[rabbitmq-discuss] RabbitMQ-based vcloud session clustering

Philippe Kirsanov pkirsanov at 38studios.com
Wed Apr 7 19:47:14 BST 2010


That just a general question of server topology.
For running on cloud we should be able to throw in more machines (e.g.
using RightScale) and server farm should recognize that and use
additional resources to host more queues, maybe even exactly same queues
as exist on other brokers for the sake of scalability; end then
publishers and consumers should load balance those queues on different
brokers.

-----Original Message-----
From: Alexis Richardson [mailto:alexis.richardson at gmail.com] 
Sent: Wednesday, April 07, 2010 14:22
To: Philippe Kirsanov
Cc: Jon Brisbin; RabbitMQ
Subject: Re: [rabbitmq-discuss] RabbitMQ-based vcloud session clustering

Philippe

In what sense?  I imagine most folks would treat VMs as machines.  But
perhaps the VMware product suite could be helpful too....

alexis



On Tue, Apr 6, 2010 at 5:15 PM, Philippe Kirsanov
<pkirsanov at 38studios.com> wrote:
> Just curious, how do you do load balancing with VMware?
>
> -----Original Message-----
> From: rabbitmq-discuss-bounces at lists.rabbitmq.com
> [mailto:rabbitmq-discuss-bounces at lists.rabbitmq.com] On Behalf Of Jon
> Brisbin
> Sent: Monday, April 05, 2010 17:53
> To: RabbitMQ
> Cc: Tomcat Users List
> Subject: [rabbitmq-discuss] RabbitMQ-based vcloud session clustering
>
> Not sure there's anyone besides me on both these lists, but I'm
> x-posting just to save time.
>
> I'm currently working on setting up a RabbitMQ-based session cluster
> using my own session manager and store. I had to write my own because
I
> couldn't find anything out there that uses JMS or RabbitMQ to do
session
> clustering (which actually surprised me a little) that had the virtual
> cloud awareness I need. Everything I've read about Tomcat clustering
> uses the Apache Tribes replication, which doesn't work for me under
even
> moderate load testing (maybe I'm just not doing right...I don't know)
or
> the centralized JDBCStore, which introduces a single point of failure.
>
> The basic idea here is to use RabbitMQ as the session clustering
> back-end and have a user's session available to any server currently
> subscribed to the clustering queue with no sticky sessions at all.

▶ _ASSIGNMENT_:
In the mailing-list thread above, what drawback is given for the centralized JDBCStore?

▶ _SOURCE MATERIAL_:
| Compound | Symmetry | System | Theory | Remark | Result |
|---|---|---|---|---|---|
| isolated Cs⁰–Cs⁰ atom pair | - | lowest-energy electronic solution found, vs. two non-interacting atoms | scalar-relativistic r2SCAN | not checked against measurements | interaction energy at a separation of 3.75 Å 0.031 eV; interaction energy at a separation of 4 Å -0.110 eV |
| TiSi2 | Fddd | Zn on Si's site, rich limits set by the pure elements or spontaneous vacancies, ignoring other compounds | optB86b-vdW on r2SCAN geometries | not checked against measurements | solution energy of Zn under Ti-rich conditions, relative to bulk Zn 0.25 eV; solution energy of Zn under Si-rich conditions, relative to bulk Zn 1.08 eV |
| monoclinic HfO2 | P21/c, #14 | complex of N in an interstitial position and F replacing O, lowest-energy configuration for each charge state | DD-r2SCAN | the pair may not be bound; the supercell may bias an open shell's anisotropy; not checked against measurements | lowest of the three principal elastic dipole components, charge +3, Fermi level pinned to the VBM (positive = lattice dilation) 0.9 eV; intermediate principal value of the elastic dipole tensor (positive = expansive) for charge state +3, Fermi level at the VBM 10.7 eV; P_max(q = +3, E_F = E_VBM), largest eigenvalue of the elastic dipole tensor (positive = expansion) 15.1 eV |
| Al(N(CH3)3) adsorbed on Rh(111) | - | - | RPBE//rev-vdW-DF2 | the same calculation in rev-vdW-DF2 missed its lab check | formation energy relative to Al(s), CH4(g), NH3(g) and H2(g) 1.41 eV |
| hexagonal Si2V | P6222, #180 | P in an interstitial position | RPBE + defect scattering theory | not checked against measurements; only the initial slope, as a whole at.% may add far less | orientationally averaged specific residual resistivity (dilute limit) 70.6 μΩ cm per at.% |
| InGaZnO4 (amorphous, quench rate = 3 K/ps) | - | Zn atom (neighbours O at 1.89, 1.93, 2.09 and 2.23 Å; nearest metal Zn at 2.91 Å; 2.14 Å from the defect) at an O vacancy (charge +2; the missing O was bonded to 1 In, 1 Ga and 2 Zn; nearest metals Zn at 2.1 Å, Zn at 2.2 Å, Ga at 2.2 Å, In at 2.3 Å and Ga at 2.9 Å) | r2SCAN | such values missed their lab check; a learned potential made the glass | ⁶⁷Zn quadrupolar coupling constant C_Q -30.1 MHz; EFG asymmetry parameter η 0.60 |
| adsorbate-free TiN(100) versus a-Si3N4 with coverages of 4.3 NH2 nm⁻² and 4.3 NH nm⁻² | - | initial uptake of bis(ethylcyclopentadienyl)ruthenium after the inhibitor 3-hexyne (100 Pa; a layer with a one-molecule gap in each cell wherever it stays), precursor partial pressure 10 Pa | transition-state theory on rev-vdW-DF2//r2SCAN+rVV10 (no better than guessing on published processes) | this method missed its lab check on sticking probabilities; first steps on ideal surfaces, not a film's selectivity; one patch of a glass that a learned potential made; the limits are for a further step that takes 1 s or no time; the slab has a lower form; this approach missed its lab check on selectivity; uptake on Si3N4 is rough; uptake on TiN(100) is rough | lower bound of log10 of the TiN(100)-to-Si3N4 uptake-rate ratio at 150 °C 14.8; lower bound of log10 of the TiN(100)-to-Si3N4 uptake-rate ratio at 250 °C 12.1; log10 of the TiN(100)/Si3N4 uptake rate ratio, upper limit, at 150 °C 18.7; log10 of the TiN(100)/Si3N4 uptake rate ratio, upper limit, at 250 °C 15.2 |
| hexagonal NRe3 | P-6m2, #187 | - | r2SCAN+SOC + Boltzmann transport | the same calculation in r2SCAN missed its lab check | electrical resistivity due to phonon scattering at 295 K, current along a 17.7 uOhm cm; c-axis phonon-limited resistivity at 295 K 11.8 uOhm cm; direction-averaged phonon-limited resistivity at 295 K 15.2 uOhm cm |
| gaseous [Zr(OEt)4]2 | - | - | PBE0-D3(BJ) | - | shortest Zr–O bond distance between the central atom and a ligand 1.925 Å; upper end of the range of central Zr to ligand O distances 2.215 Å; intrinsic atomic orbital partial charge on the central zirconium 1.60 e; q(Zr) of the central atom from Bader analysis 2.68 e; d(M···M), M = central atom 3.547 Å |
| orthorhombic Al2Ti | Cmmm, #65 | 0.2 at.% off stoichiometry on the Al-rich side, lattice constants a < b | r2SCAN + transition-state theory with r2SCAN vibrations | this method missed its lab check on diffusion in compounds; uses lower magnetic states in which it wasn't relaxed; a lower path may exist | -d ln D/d(1/k_BT) at 300 °C, D being the net-transport (not tracer) diffusivity of Ti along b 3.08 eV; base-10 logarithm of the net-transport diffusion coefficient of titanium along [010], as distinct from its tracer value, in cm²/s at 100 °C -44.0; base-10 logarithm of the net-transport diffusion coefficient of titanium along [010], as distinct from its tracer value, in cm²/s at 300 °C -29.5; base-10 logarithm of the net-transport diffusion coefficient of titanium along [010], as distinct from its tracer value, in cm²/s at 400 °C -25.5; D_0 of Ti for net transport (not tracer), ∥ b 0.004 cm²/s; ΔV* for Ti diffusion ∥ b (net transport, not tracer) 0.88 atomic volumes |
| CF2C(O)O* → CFC(O)O* + F* on Ru(0001) | - | - | rev-vdW-DF2 | - | stretched C-F bond length in the TS geometry (bond breaking) 1.92 Å; ν_imag of the transition state (magnitude, slab frozen) 291 cm-1; net atomic Bader charges summed over the adsorbate in the transition state -1.21 e; ZPE correction to the forward barrier -0.05 eV |
| K_i in a-SiN:H ([H] = 20 at.%) | - | charge state +1, averaged over the lowest-energy site in each cell | r2SCAN | this method missed its lab check; the glass is a bond-switching model; the guest binds to a flaw of the glass in some cells | NN distance around K 2.56 Å |
| F⁻-induced Ge–Si bond scission in the SiGe model cluster GeH(SiH3)F-SiH3 in water | - | associative pathway, 3 additional explicit waters, etchant concentration 1 mol/L | LC-ωPBE-D3(BJ)/SMD//B3LYP-D4 | this method missed its lab check; ωB97M-V's barriers for Ge and SiGe are far above those from measured etch rates | largest free energy barrier at 25 °C measured from the reactants or any preceding minimum 162.4 kJ/mol; log10 of the pseudo-first-order Eyring rate constant per bond in s⁻¹ at 25 °C and 1 mol/L etchant -15.7 |
| H interstitial in amorphous Ga-Zn-O (Ga:Zn = 5:1) | - | 174-atom model no. 2 | HISS + transition-state theory with r2SCAN prefactors | a learned potential made the glass; the activation energy is too high, to judge by measurements | base-10 logarithm of the defect diffusivity in cm²/s at 100 °C in the +1 charge state -15.3; base-10 logarithm of the defect diffusivity in cm²/s at 200 °C in the +1 charge state -12.5; base-10 logarithm of the defect diffusivity in cm²/s at 300 °C in the +1 charge state -10.7; base-10 logarithm of the defect diffusivity in cm²/s at 400 °C in the +1 charge state -9.5 |
| gas-phase reaction WCl5I → WCl5 + I | - | - | a collision-limit estimate on r2SCAN-D4//PBE0-D3(BJ) | not checked against measurements; spin-orbit coupling is treated only roughly | maximum possible log10 k∞ at 200 °C, k∞ in s⁻¹ 6.4; maximum possible log10 k∞ at 300 °C, k∞ in s⁻¹ 8.2; maximum possible log10 k∞ at 400 °C, k∞ in s⁻¹ 9.4 |
| Si-Si bond-breaking attack of HF2⁻(aq) on the Si(OH)3-SiH3 cluster model of silicon | - | associative pathway, 2 additional explicit waters, etchant concentration 1 mol/L | r2SCAN-D4/SMD//B3LYP-D4 | this method missed its lab check | largest free energy barrier at 25 °C measured from the reactants or any preceding minimum 52.3 kJ/mol; log10 of the pseudo-first-order Eyring rate constant per bond in s⁻¹ at 25 °C and 1 mol/L etchant 3.6 |
| isolated neutral Ca–Ga diatomic system | - | lowest electronic state obtained, classical binary collision, repulsive part of the potential only, gallium on calcium at rest, incident energy in the lab frame | scalar-relativistic r2SCAN | not checked against measurements | elastic stopping cross section at 274 eV 467 eV Å²; elastic stopping cross section at 822 eV 804 eV Å²; elastic stopping cross section at 2740 eV 1350 eV Å²; elastic stopping cross section at 8219 eV 2030 eV Å² |
| the gas-phase ion-pair formation e⁻ + ScCl2(OiPr) → ScCl(OiPr)⁺ + Cl⁻ + e⁻ | - | - | r2SCAN-D4//ωB97X-D3(BJ) | not checked against measurements | thermochemical reaction threshold ΔE(0 K) 7.82 eV |
| O vacancy with added 2 H near the interface of Si4O5N2 on Si(001) | - | z = 0.3 Å into amorphous Si4O5N2, with z = 0 at interface 1 | HSE06 | one site in one model; shallow levels aren't counted | stable charge state throughout the Si band gap 0.00 e |
| hcp Ru(0001) / ~7 Å melt-quenched RuO2 / hcp Ru(0001) junction | - | 3 small samples computed, value for the lowest in energy, bottom layer written first and top layer last, close-packed atomic rows parallel | PBEsol | the same calculation in r2SCAN missed its lab check; a learned potential made the glass; the film has reacted with the leads | rigid W_sep at the weakest rigid cut 2.61 J/m^2; work of separation after relaxation at the weakest rigid cleavage plane 1.86 J/m^2; unrelaxed work of separation of the lower Ru/RuO2 interface 5.38 J/m^2; W_sep (rigid), RuO2 to upper Ru 5.45 J/m^2 |
| a-In–Ga–Zn–O with cation ratio In:Ga:Zn = 2:1:3 | - | Zn atom (neighbours O at 1.92 and 1.92 Å; H at 1.55 Å; nearest metal Zn at 2.90 Å; 1.55 Å from the defect) at an O vacancy holding two H (charge 0; as two H on metals; the missing O was bonded to 1 In and 2 Zn; nearest metals Zn at 2.2 Å, In at 2.2 Å, Zn at 2.4 Å, In at 2.9 Å and Zn at 3.2 Å) | r2SCAN ΔSCF | not checked against measurements; a learned potential made the glass | Zn 2p BE shift vs. mean Zn BE of the defect-free film 1.02 eV |
| amorphous In-Ga-Zn oxide (In:Ga:Zn = 3:1:1) | - | O atom (bonded to 3 In and 1 Zn; 3.09 Å from the defect) at an O vacancy holding one H (charge -1; as H on metal; the missing O was bonded to 2 In and 1 Zn; nearest metals Ga at 1.1 Å, Zn at 1.8 Å, Zn at 2.0 Å, In at 3.3 Å and Zn at 3.4 Å) | LAK on r2SCAN geometries | such values missed their lab check; a learned potential made the glass; it may ionize in a larger cell; metals trap two of the electrons, and in HSE06 such forms are almost never as stable as charge +1 | ¹⁷O C_Q 3.05 MHz |
| Sr-substituted polar orthorhombic ZrO2 with Sr on 3.12% of cation sites and 1.56% of the O sites vacant to compensate it | - | (111) layer under equibiaxial strain of +1%, one Zr31SrO63 special quasi-random cell, domain-wall-free switching with interchange of spacer and polar sublayers | r2SCAN+rVV10 | - | transition-state volume per cation 34.43 Å^3; calculated E_g (at the transition state) 4.17 eV |
| L21 AlCu2Zr | - | - | PBEsol + Boltzmann transport | the same calculation in r2SCAN missed its lab check | electron mean free path λ at 295 K, from the ρλ product and the phonon-limited resistivity 6.95 nm; λ_e (current-weighted, T = 295 K) 7.08 nm |
| cubic C | Fd-3m, #227 | tensile axis ∥ [111], all other σ_ij = 0 | r2SCAN | - | volume change at 13.8% tensile strain 12.6 %; volume change at 15% tensile strain 13.4 % |
| a-In–Ga–Zn–O with cation ratio In:Ga:Zn = 1:3:6 | - | Zn atom (bonded to 3 O and 1 H; to 4 O without the defect; 1.78 Å from the defect) at an O vacancy holding one H (charge +1; as H on metal; the missing O was bonded to 1 In, 1 Ga and 2 Zn; nearest metals Ga at 1.9 Å, Zn at 2.0 Å, Zn at 2.4 Å, In at 2.8 Å and Zn at 3.6 Å) | r2SCAN | such values missed their lab check; a learned potential made the glass | ⁶⁷Zn quadrupolar coupling constant C_Q -24.1 MHz; EFG asymmetry parameter η 0.45 |
| NO(ads) on Mo(321) | - | in-plane cell area 1.11 nm² | optB88-vdW//rev-vdW-DF2 | the surface itself rearranges | ΔE_ads per adsorbate (mean, 11.7 nm^-2, negative = exothermic) -3.26 eV |
| V_O + 2 H near the a-HfO2/a-In3GaZn2O8 interface | - | z = 0.1 Å into amorphous HfO2, with z = 0 at interface 1 | HSE06 | one site in one model; the passivant doesn't stay bonded at the defect | net magnetic moment (spin only) in charge state +4 0.00 Bohr magnetons |
| MgO | - | Os replacing Mg, lowest-energy configuration for each charge state | DD-r2SCAN | the supercell may bias an open shell's anisotropy; not checked against measurements | min. slope of formation energy vs. (001) biaxial tensile strain across orientational variants of the defect, q = +2, E_F = VBM -93 meV/%; largest (most positive) strain derivative of the formation energy among defect orientations, (001) biaxial tension, charge state +2, Fermi level at the valence band maximum -75 meV/%; minimum ∂E_form/∂ε over orientations, uniaxial tension along [110] with lateral relaxation, charge state +2, Fermi level at E_v -44 meV/%; formation energy change per unit tensile strain under [110] uniaxial stress, highest value over orientations, q = +2, E_F at the valence band maximum -35 meV/% |
| isolated Sn atom on defective free-standing ML 1H-MoS2 (one V_S, upper S sublayer) | - | adsorbed from above | r2SCAN+rVV10 | this method missed its lab check | height above the mid-plane of the sheet 2.35 Å |
| otherwise H-terminated Si(001)-(2×1) | - | reaction H* + Cl* → HCl(g) (recombinative desorption) at neighbouring atoms of two dimers in one row (Si-H and Ge-Cl), A = 2.36 nm² per surface cell | r2SCAN+rVV10 | not checked against measurements | net reaction energy to the desorbed, separated products 2.68 eV; ΔE_rxn (adsorbed products, before desorption) 2.66 eV; E_des of the gaseous product 0.02 eV |
| IrCl3⁻ formation from gaseous IrCl3(NH2) by electron-induced dipolar dissociation with loss of NH2⁺ | - | - | r2SCAN-D4//ωB97X-D3(BJ) | not checked against measurements; a ground state's spin is unsure | thermochemical reaction threshold ΔE(0 K) 10.66 eV |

▶ _EXERCISE OUTPUT_:
It introduces a single point of failure.